- _TASK_
Using the records below, quote only the span that opens with the line containing "mTASK predicts that" and closes with the line containing "GW (G0W0@HSE06) gives", exactly and inclusively.

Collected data
When Pb2OF5 (C2/m) is calculated with DFT (PBEsol), the energy of formation is -1.83 eV/atom.
When an isolated sheet of Hf4 S3 Se2 Te3 (biaxial strain ε_∥ = +1%) is calculated with DFT (PBE), the work function is 4.92 eV.
We ran DFT (PBE) on Al1 Cr2 N3 Ti2 (P6₃mc) (biaxial ε_∥ = -1.5%, (0001) plane) and found that its lattice constant a is 2.940 Å, its lattice constant c is 22.75 Å, its density is 5.241 g/cm³, its mean distance to the nearest neighbour is 2.121 Å, its shortest distance from Al to its first shell of neighbours is 2.746 Å and its longest distance from Al to its first shell of neighbours is 2.940 Å.
We ran DFT-LDA on Li2AgSb (Cmcm) (+2.4% biaxial strain in the (001) plane, other dimensions held) (remark: without LO-TO splitting) and found that its top optical phonon is 380 cm-1.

compound  space group  case  theory  result  experiment
rhombohedral Fe9Zr2Th  R-3m, no. 166  -  DFT-r2SCAN  theoretical density 8.46 g/cm^3; decomposition energy (negative if stable) 4 meV atom⁻¹; cohesive energy 5.05 eV per atom; density of states at the Fermi energy 0.54 per eV per atom  -
Ti6C2N  C2/m  -  DFT-r2SCAN  net spin moment 0.05 μB/atom  -
PdSi64  P-43m  interstitial Fe  r2SCAN, against HSE06's band edges  depth of the donor charge transition level from the CBM 0.52 eV; energy separation between the deepest defect level and the nearest band edge 0.52 eV  -
orthorhombic Ga4Zn4Hf3  Immm, no. 71  (0 1 1) surface  DFT-r2SCAN  surface energy 1.34 J m-2  -
C11b WSi2  -  -  DFT-r2SCAN  heat of formation -0.31 eV per atom  formation enthalpy = -22.168 kcal/mol (298 K)
tetragonal GaTcTi  I4mm, no. 107  -  DFT-r2SCAN  theoretical density 8.05 g/cm^3; decomposition energy (negative if stable) -70 meV atom⁻¹; cohesive energy 5.18 eV per atom  -
triclinic Cd3Pd(H2PO3)8·4H2O  P1, no. 1  -  r2SCAN+rVV10  elastic shear modulus 18 GPa; Young's modulus 46 GPa  -
triclinic Ti12Zr4HfBa15O48  P1, no. 1  -  DFT-HSE06  computed energy gap 1.03 eV  -
cubic Zn3CdS4  P-43m, no. 215  -  DFT-r2SCAN  heat of formation -0.92 eV per atom  -
rhombohedral Ga4C3  R-3m, no. 166  -  DFT-HSE06  net spin moment 0.00 μB/atom  -
monoclinic Zn3As2O8  P2_1/c, no. 14  (0 0 1) surface  DFT-r2SCAN  surface energy 0.64 J m-2  -
tetragonal Pt4Ta  I4/m, no. 87  -  r2SCAN+rVV10  theoretical density 20.71 g/cm^3; decomposition energy (negative if stable) 59 meV atom⁻¹; cohesive energy 7.16 eV per atom; density of states at the Fermi energy 0.97 per eV per atom  -
CuCd2InS4  I-42m  -  DFT-HSE06  computed direct band gap 1.46 eV; computed energy gap including spin-orbit interaction 1.45 eV  -
rhombohedral Al8Dy3Tb  R3m, no. 160  -  DFT-r2SCAN  B_0 87 GPa  -
cubic SnHg3Ca  Pm-3m, no. 221  (1 1 0) surface  DFT-r2SCAN  surface energy 0.42 J m-2  -
orthorhombic NbTaO5  Pnma, no. 62  -  DFT-r2SCAN  B_0 109 GPa  -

At the r²SCAN+SOC level, GaInZn2Sr (I4mm, no. 107) shows a theoretical band gap of 0.00 eV. At the evGW0@PBEsol level, CaGeS2 (Pm, no. 6) shows a theoretical band gap of 0.96 eV.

{"formula": "ordered Hf₀.₅Ti₀.₅O₂", "sg": "I4̄m2, No. 119", "case": "(100) facet, 9.7 Å thin film", "xc": "LDA", "surface formation energy [J/m2]": 1.12}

Q: What does r2SCAN meta-GGA give for hexagonal Rh6ZrSc (No. 194)?
A: The L* is 81, the redness (a*) is 4, the CIELAB b* is 6 and the CIELAB chroma C* is 8.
We ran MS-PBEl on ordered Mg0.5Cd0.5CoNiIn in #115 (at 4 GPa) and found that its density of states within about 0.2 eV of the Fermi level is 0.480 states/eV per atom, its spin polarisation near the Fermi level is -17.96 % and its largest spin moment on one atom is 1.378 μB. When dolomite-type Mg0.5Cd0.5CO3 in #148 (-3% uniaxial strain along [11-20]) is calculated with HSE06+BSE, the binding energy of the lowest direct exciton is 1.984 eV, the energy of the lowest bright exciton is 5.627 eV and the refractive index at 589 nm with excitons is 1.809. When Ga6NP4As in #156 is calculated with MACE-MPA-0 (machine-learned potential) (remark: without LO-TO splitting), the highest zone-center phonon frequency is 507 cm⁻¹. We ran MACE-MPA-0 (machine-learned potential) on Ti3Co2Cu2 in #139 (remark: without LO-TO splitting) and found that its highest zone-center phonon frequency is 288 cm⁻¹. We ran r2SCAN+D3(BJ) on Li4H16As3PC4O12 in P1 and found that its volume is 10.2 Å³ per atom. When ordered Mo0.125W0.875 in #123 is calculated with HSE06 (remark: doubtful: it includes the strain energy of another functional's geometry), the formation energy is 0.00 eV per atom. We ran HSE12s on PtSi4 in #68 (at 2.5 GPa) and found that its density of states within about 0.2 eV of the Fermi level is 0.062 states/eV per atom. When ordered MgS0.25Se0.75 in #156 is calculated with PBEsol, the formation energy is -1.26 eV per atom. We ran PBEsol on UIr2Ge2 in #139 (+1% biaxial strain in the (001) plane) (remark: not the ground state) and found that its density of states within about 0.2 eV of the Fermi level is 1.833 states/eV per atom, its spin polarisation near the Fermi level is 71.51 %, its largest spin moment on one atom is 1.994 μB, its energy relative to the unstrained cell is 3.350 meV/atom and its mean in-plane stress, positive in tension is 2.971 GPa. When CoNiSi4 in Pmmn (+1.5% biaxial strain in the (100) plane) is calculated with r2SCAN, the density of states within about 0.4 eV of the Fermi level is 0.186 states/eV per atom, the energy relative to the unstrained cell is 5.485 meV/atom and the mean in-plane stress, positive in tension is 4.731 GPa. When PdGe3P4 in #121 (on the lattice of PdSi3P4) is calculated with optB86b-vdW (remark: doubtful: the gap is so narrow that the bands may be crossed or inverted), the calculated smallest direct gap is 0.049 eV. When Nb2WMo4 in #42 (at 2 GPa) is calculated with LDA, the calculated band gap is 0.00 eV. When VPd5As in #123 is calculated with LDA (remark: without LO-TO splitting), the highest zone-center phonon frequency is 256 cm⁻¹. We ran HSE06 on Ti4MoSe8 in C2/m and found that its calculated band gap is 0.00 eV. When Hf4GaSe8 in F-43m is calculated with HSE06, the density of states within about 0.4 eV of the Fermi level is 0.338 states/eV per atom. We ran GAM on ordered Mg0.5Hg0.5GeAs2 in #82 and found that its formation energy is 0.03 eV per atom.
SCAN gives the (11$\bar{2}$0) facet of AgAlSe$_{2}$ (silver aluminum selenide) (space group R$\bar{3}$m) (3.7 Å thick) (remark: doubtful: it includes the strain energy of another functional's geometry) a surface energy per unit area of 0.13 J m-2.
hybrid DFT (HSE06) gives the In$_{4}$AlP$_{2}$Sb$_{3}$ (100) surface (space group C2) (9.7 Å thick) an ionisation energy of 4.55 eV.
DFT (r2SCAN) predicts that the Co$_{4}$PtNi (11$\bar{2}$0) surface (space group P6/mmm) (4.0 Å thick) has a net spin moment of 1.53 μB/atom.
HISS+SOC gives a (111) film of Cu2P (about 12 Å thick, with Pd for the outermost Cu) a D(E) averaged from about 0.2 eV below to about 0.2 eV above E$_{F}$ of 0.386 states/eV per atom.
DFT (PBEsol) predicts that Ge substituting for Si in Fe2Si (space group P-3m1) (1 in 12) has a D(E) averaged from about 0.4 eV below to about 0.4 eV above E$_{F}$ of 0.685 states/eV per atom, a spin polarization near E$_{F}$ of 21.67 %, a net spin magnetic moment per cell of 24.08 μB and a largest local magnetic moment (spin contribution) of 2.559 μB.
DFT (r2SCAN) predicts that the (101) surface of Sc3Cu2Al (space group P4/mmm) (6.1 Å film) has a mean NN distance of 2.669 angstrom, a slab thickness d between the centres of the outermost atoms of 4.900 angstrom and a separation of the closest pair of atoms of 2.597 angstrom.
DFT (r2SCAN) predicts that the (100) surface of Ca2ZnNAs (space group P21/m) (12.7 Å film) has an ionisation energy of 2.40 eV.
r²SCAN+D3(BJ) gives neutral v$_{Hf}$ (next to 5 Bi, 3 Hf and 1 Ti) in Hf$_{3}$TiBi$_{4}$ (space group Pmmn) (32-site supercell) a mean outward displacement of first-shell atoms from the defect site of -0.091 angstrom and a largest displacement of a host atom of 0.339 angstrom.
mBEEF predicts that Pt$_{2}$Si (diplatinum silicide) (space group I4/mmm) has a V/N of 14.9 Å³/atom. When Pt2Si (I4/mmm) is measured, the volume is 15.49 Å³/atom (diffraction).
mTASK predicts that the (110) surface of YAgCuIn (space group F-43m) (4.8 Å film) has a WF of 2.98 eV.
PET-MAD-S 1.6 (machine-learned potential) predicts that Sr$_{3}$SiCl$_{2}$ (space group Immm) has a ΔH$_{f}$ of -1.65 eV atom⁻¹.
r²SCAN+D3(BJ) predicts that neutral Br$_{i}$ in NbCl$_{3}$Br (space group C2/m) (30-site supercell) has a net spin magnetic moment per cell of 1 μB and a largest local magnetic moment (spin contribution) of 0.387 μB.
DFT (PBEsol) predicts that the (101) surface of Zr2TiZn3 (space group P4/mmm) (9.2 Å film) has a D(E) averaged from about 0.2 eV below to about 0.2 eV above E$_{F}$ of 1.070 states/eV per atom.
GW (G0W0@HSE06) gives Na$_{3}$LiC$_{2}$O$_{6}$ (space group P$\bar{6}$m2) a calculated band gap E$_{g}$ of 6.43 eV.
hybrid DFT (HSE06) gives Cd substituting for Pd (site 4 of 4) in Pd9ZnBi2 (space group P4/mmm) (11.1% Cd) a D(E) averaged from about 0.4 eV below to about 0.4 eV above E$_{F}$ of 0.369 states/eV per atom.
DFT-LDA gives Mn$_{P}$ (site 2 of 2) in CdP$_{2}$ (cadmium diphosphide) (space group Pna2$_{1}$) (1 in every 16 substituted) a calculated energy gap between occupied and unoccupied states of 0.104 eV.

DFT results

[r2SCAN shifted to the HSE06 gap] monoclinic rubidium neodymium tetraphosphate (RbNdP4O12) [C2/c] (remark: 4f levels left out): photon energy hν at the 1 per micron onset of direct absorption = 7.93 eV, computed excess of the optical onset over the energy gap = 0.52 eV, photon energy hν at the 10 per micron onset of direct absorption = 8.64 eV, direct absorption coefficient at 589 nm = 0.00 per μm, limiting efficiency of a 0.5-micrometre-thick solar cell based on the direct absorption spectrum = 0.0 %
[r²SCAN] hexagonal Hf5ZnIn3 [P63/mcm]: 5p-projected electron count per In site in the occupied bands = 2.5, occupied In 5p band centre relative to E_F = -2.32 eV
[r2SCAN+U+rVV10] PbMn5Cl12 [C2/m]: atomic volume = 24.1 Å³ per atom
[r²SCAN] tetragonal SrZn12 [I4/mmm]: electric field gradient V_zz at Sr = 1.70 ×10²¹ V/m², η_Q(Sr) = 0.00, Sr NQCC (absolute value) = 12.6 MHz, frequency of the uppermost Sr NQR line = 2.10 MHz
[r²SCAN] orthorhombic Pd3Au4Zn4 [Immm]: first-neighbor distance r(Pd–Zn) = 2.58 Å, first-neighbor distance r(Au–Zn) = 2.68 Å
[r²SCAN] NdCu2Si2 [I4/mmm]: interband part of Im ε(ω) at a photon energy of 3 eV = 14, interband part of Im ε(ω) at a photon energy of 5 eV = 9.7
[r²SCAN] tetragonal Ta3Nb4V [P4/mmm]: D(E_F) = 1.29 per eV per atom
[r2SCAN+rVV10] monoclinic Ag2Hg7P8I6 [C2/m]: splitting of the top two valence bands = 0.27 eV
[r²SCAN] orthorhombic lanthanum tantalum oxynitride (LaTaON2) [Fmmm]: 5d-projected electron count per La site in the occupied bands = 1.2, centroid of the occupied La 5d PDOS (E_VBM = 0) = -3.29 eV, 4f-projected electron count per La site in the occupied bands = 0.2, centroid of the occupied La 4f PDOS (E_VBM = 0) = -2.06 eV, 5d-projected electron count per Ta site in the occupied bands = 2.5, centroid of the occupied Ta 5d PDOS (E_VBM = 0) = -4.13 eV
[GW (G0W0 from r2SCAN)] tetragonal MgCd4Te5 [I-4m2]: computed minimum direct energy gap = 2.13 eV, renormalisation factor Z at the valence-band maximum = 0.78, quasiparticle residue at the bottom of the conduction band = 0.80, computed E_gap with SO coupling = 1.87 eV, computed spin-orbit-corrected direct band-gap energy = 1.87 eV
[r2SCAN+rVV10] Rb2NaAcBr6 [P21/c]: atomic volume = 36.6 Å³ per atom
[r²SCAN] La2NiZn [P21/m]: PDOS(E_F) of lanthanum 5d orbitals per eV per atom of La = 0.90, PDOS(E_F) of lanthanum 4f orbitals per eV per atom of La = 0.083, PDOS(E_F) of nickel 3d orbitals per eV per atom of Ni = 0.24, PDOS(E_F) of zinc 3d orbitals per eV per atom of Zn = 0.010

[r²SCAN] BaBi₃Pd₂ (space group R3̄m, No. 166), neutral carbon interstitial, 24-atom supercell, elemental reference states: energy of formation = 5.02 eV
[PBEsol] delafossite AgO₂Sc, (112̄0) surface plane, film 6.4 angstroms in thickness: surface formation energy = 1.04 J m⁻²
[r²SCAN] BaCu₂P₂ (space group P4/nmm, No. 129), (100) surface plane, film 4.2 angstroms in thickness: vacuum work function = 3.17 eV
[r²SCAN] AlP₃Sc₂ (space group C222, No. 21): hole effective mass mh* harmonically averaged over directions = 1.786 mₑ
[PBEsol] Ba₂InPd₃ (space group R3̄m, No. 166), neutral palladium-on-indium antisite, 24-atom supercell, elemental reference states: energy of formation = -0.54 eV
[PBEsol] L12 TaRh3 (space group Pm-3m), (111) surface, 13.3 Å film: theoretical electronic band gap = 0.00 eV
[HSE06] Ga₂Te₅ (space group I4/m, No. 87), scandium at the gallium position, substitution level 1/8: theoretical widest gap in the density of states around EF = 1.644 eV, theoretical E_gap (HOMO-LUMO) = 1.644 eV [measured: Ga2Te5 (I4/m): smallest direct gap 1.36 eV (film, optical absorption corrected for scattering)]
[r²SCAN] GeIr (space group Pnma, No. 62), (100) surface plane, film 5.6 angstroms in thickness: surface formation energy = 2.28 J m⁻²
[MACE-MPA-0+D3(BJ) (machine-learned potential)] In₂O₅Sn (space group Cmcm, No. 63) (remark: without LO-TO splitting): top zone-centre optical mode = 710 1/cm
[r²SCAN] NNi₂Si₂Sr (space group I4/mmm, No. 139), lanthanum at the strontium position, substitution level 1/5: a = 3.829 angstrom, unit-cell parameter c = 11.82 angstrom, average nearest-neighbor distance at the 4-coordinate dopant site = 2.673 angstrom, relative change in volume per atom = 0.049 %
[r²SCAN] fct FePt, nickel at the iron position, substitution level 1/16: near-Fermi-level density of states (DOS, window half-width ≈ 0.4 eV) = 0.597 states/eV per atom, spin polarization near the Fermi level = -54.05 %, total magnetic moment per cell = 54.85 μ_B, largest on-site spin moment = 3.352 μ_B
[r²SCAN] GeSi₅ (space group Pm, No. 6): theoretical widest gap in the density of states around EF = 0.564 eV, theoretical E_gap (HOMO-LUMO) = 0.564 eV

We ran r2SCAN+D3(BJ) on C9H9ClO3 [P21] (at p = 1.5 GPa) and found that its change in volume is -9.184 %.
We ran DFT (PBEsol) on rambergite (MnS) (at p = 4.5 GPa) (remark: not the ground state) and found that its change in volume is -9.197 %.
When Zr4S5Se2Te [P3m1] (at p = 6 GPa) is calculated with r2SCAN+D3(BJ), the change in volume is -11.46 %.
When SnVMoS6 [P3m1] (at p = 4 GPa) is calculated with rev-vdW-DF2, the change in volume is -7.644 %.
We ran r2SCAN+D3(BJ) on Bi3InS6 [R3m] (at 0.5 GPa) and found that its change in volume is -1.451 %.
When Ruddlesden–Popper Sr4Ti3O10 (at p = 3 GPa) is calculated with r2SCAN meta-GGA, the change in volume is -1.754 %.
When MgSn5O6 [P4mm] (at 3 GPa) is calculated with rev-vdW-DF2, the change in volume is -9.052 %.
When 1T-Nb2CS2 (at p = 1.5 GPa) is calculated with r2SCAN+D3(BJ), the change in volume is -2.021 %.
When Pb5Sn2Se2Te5 [R3m] (at p = 2 GPa) is calculated with r2SCAN meta-GGA, the change in volume is -3.952 %.
When Fe5B2Si [I4/mcm] (at p = 12 GPa) is calculated with DFT (PBEsol), the change in volume is -4.873 %.
When Sn7Si2C3 [P3m1] (at 2 GPa) is calculated with r2SCAN meta-GGA, the change in volume is -3.744 %.
We ran HSE06 hybrid DFT on Na3AlF6 [I4/mmm] (at p = 20 GPa) and found that its change in volume is -22.92 %.
When C26H10F4S4 [P21/c] (at p = 1 GPa) is calculated with r2SCAN+D3(BJ) (remark: doubtful: two programs disagree under rVV10), the change in volume is -5.955 %.
When Ge2Sn2TeSSe2 [Cm] (at p = 0.5 GPa) is calculated with r2SCAN+rVV10, the change in volume is -2.118 %.
We ran r2SCAN meta-GGA on Cr2Mn3Al [P4/mmm] (at p = 2.5 GPa) and found that its change in volume is -0.961 %.
We ran r2SCAN meta-GGA on Co3PtCu [R3m] (at p = 5 GPa) and found that its change in volume is -2.302 %.
We ran r2SCAN meta-GGA on Ta2WMoN4 [P3m1] (at p = 4 GPa) and found that its change in volume is -1.087 %.
When Ba3SiS4O [R3m] (at 2 GPa) is calculated with HSE06 hybrid DFT, the change in volume is -4.442 %.
When O [P42/mnm] (at 2 GPa) is calculated with HSE06+D3, the change in volume is -20.90 %.
We ran r2SCAN meta-GGA on MnNiZn6 [I4/mmm] (at p = 12 GPa) and found that its change in volume is -8.125 %.
When Sr2CaPBi [P4/mmm] (at p = 3 GPa) is calculated with HSE06 hybrid DFT, the change in volume is -7.139 %.
When Te2Se [R3m] (at 1 GPa) is calculated with HSE06+D3, the change in volume is -4.268 %.
When Fe2Ni3Ge [P-3m1] (at p = 4.5 GPa) is calculated with DFT (PBEsol), the change in volume is -2.284 %.
We ran r2SCAN meta-GGA on V3Mo2Cr4 [P-3m1] (at 5 GPa) and found that its change in volume is -1.885 %.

{"formula": "orthorhombic hafnia (HfO2)", "sg": "Pca21, no. 29", "case": "Al-on-Hf substitution adjacent to an Y-on-Hf substitution", "xc": "hybrid DFT (HSE06)", "metastable acceptor level (0/-) above E_v [eV]": 1.69, "metastable acceptor level (0/-) below E_c [eV]": 4.40, "metastable double acceptor level (-/2-) above E_v [eV]": 1.26, "metastable double acceptor level (-/2-) below E_c [eV]": 4.82}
Formula	Symmetry	Method	Result
Ca$_3$Au$_4$Sn$_2$	C2/m, #12	r2SCAN meta-GGA	3d-projected local density of states at the Fermi level per eV per calcium atom 0.35; 5d-projected local density of states at the Fermi level per eV per gold atom 0.079; 5s-projected local density of states at the Fermi level per eV per tin atom 0.035; 5p-projected local density of states at the Fermi level per eV per tin atom 0.62
TaV$_2$Mo$_2$	R-3m, #166	r2SCAN meta-GGA	K$_0$ 224 GPa
AgPdSe$_4$	P2/m, #10	r2SCAN meta-GGA	mean atoms-in-molecules (AIM) charge on Ag 0.39 e; mean atoms-in-molecules (AIM) charge on Pd 0.28 e; mean atoms-in-molecules (AIM) charge on Se -0.17 e
RbBiMnF$_6$	P312, #149	r2SCAN+U	abs(m$_{spin}$) on Mn (SOC) 4.27 μB; total m$_s$ (with SOC) 5.00 μB per formula unit
Ti$_2$GaAl$_3$	Cmmm, #65	r2SCAN meta-GGA	stiffness coefficient c$_{44}$ 101 GPa; stiffness coefficient c$_{55}$ 100 GPa; stiffness coefficient c$_{66}$ 87.5 GPa
Y$_5$Se$_5$S$_2$	C2/m, #12	r2SCAN+rVV10	ħω_p (intraband, unscreened) 2.06 eV; minimum unscreened plasma energy over polarizations 1.03 eV; energy of the lowest plasmon mode 17.72 eV; solar absorptance of an opaque sample 77 %; daylight transmittance of a 10 nm film 86 %; spectral width of the indefinite-permittivity range 0.49 eV
FeSi3	P21/m	r2SCAN meta-GGA	ħω_p (intraband, unscreened) 1.68 eV; minimum unscreened plasma energy over polarizations 1.07 eV; energy of the lowest plasmon mode 20.90 eV; solar absorptance of an opaque sample 51 %; daylight transmittance of a 10 nm film 22 %; spectral width of the indefinite-permittivity range 0.00 eV
Sc$_2$Ir$_5$GeB$_2$	P4/mbm, #127	r2SCAN meta-GGA	Sc 3d electron count per atom (filled states) 1.8; occupied Sc 3d band centre relative to E$_F$ -3.36 eV; Ir 5d electron count per atom (filled states) 7.9; occupied Ir 5d band centre relative to E$_F$ -3.82 eV; Ge 4s electron count per atom (filled states) 1.4; occupied Ge 4s band centre relative to E$_F$ -10.38 eV
BaSr$_2$Y$_6$O$_{12}$	P-6, #174	HSE06 hybrid DFT	computed E$_g$ 4.43 eV
K$_2$ZnGeF$_6$	R-3, #148	r2SCAN meta-GGA	m$_h$ (∥ ab) 1.1 m₀; hole eff. mass (c direction) 1.2 m₀
C$_{16}$H$_{15}$FN$_2$O$_4$	P-1, #2	r2SCAN+rVV10	m$_e$* (9° from [011]) 15 m₀
NiSc$_7$I$_{12}$	R-3, #148	r2SCAN+rVV10	energy separation to the next valence band of the same spin 0.43 eV
AuS$_2$O$_6$F$_2$	P-1, #2	r2SCAN+rVV10	stiffness coefficient c$_{45}$ 4.7 GPa; stiffness coefficient c$_{46}$ -1.5 GPa; stiffness coefficient c$_{56}$ 4.4 GPa
Cd$_2$CoBr$_6$	P-31m, #162	HSE06 hybrid DFT	computed min. direct gap 3.60 eV
LaCuP	P-6m2, #187	r2SCAN meta-GGA	daylight transmittance of a 10 nm film 30 %; spectral width of the indefinite-permittivity range 0.00 eV; ⟨ε$_2$^inter⟩ (800–2500 nm) 7.4
La3ScTe6	Pnnm	r2SCAN+rVV10	electron band mass 0.42 m₀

- _PROBLEM SOLUTION_
mTASK predicts that the (110) surface of YAgCuIn (space group F-43m) (4.8 Å film) has a WF of 2.98 eV.
PET-MAD-S 1.6 (machine-learned potential) predicts that Sr$_{3}$SiCl$_{2}$ (space group Immm) has a ΔH$_{f}$ of -1.65 eV atom⁻¹.
r²SCAN+D3(BJ) predicts that neutral Br$_{i}$ in NbCl$_{3}$Br (space group C2/m) (30-site supercell) has a net spin magnetic moment per cell of 1 μB and a largest local magnetic moment (spin contribution) of 0.387 μB.
DFT (PBEsol) predicts that the (101) surface of Zr2TiZn3 (space group P4/mmm) (9.2 Å film) has a D(E) averaged from about 0.2 eV below to about 0.2 eV above E$_{F}$ of 1.070 states/eV per atom.
GW (G0W0@HSE06) gives Na$_{3}$LiC$_{2}$O$_{6}$ (space group P$\bar{6}$m2) a calculated band gap E$_{g}$ of 6.43 eV.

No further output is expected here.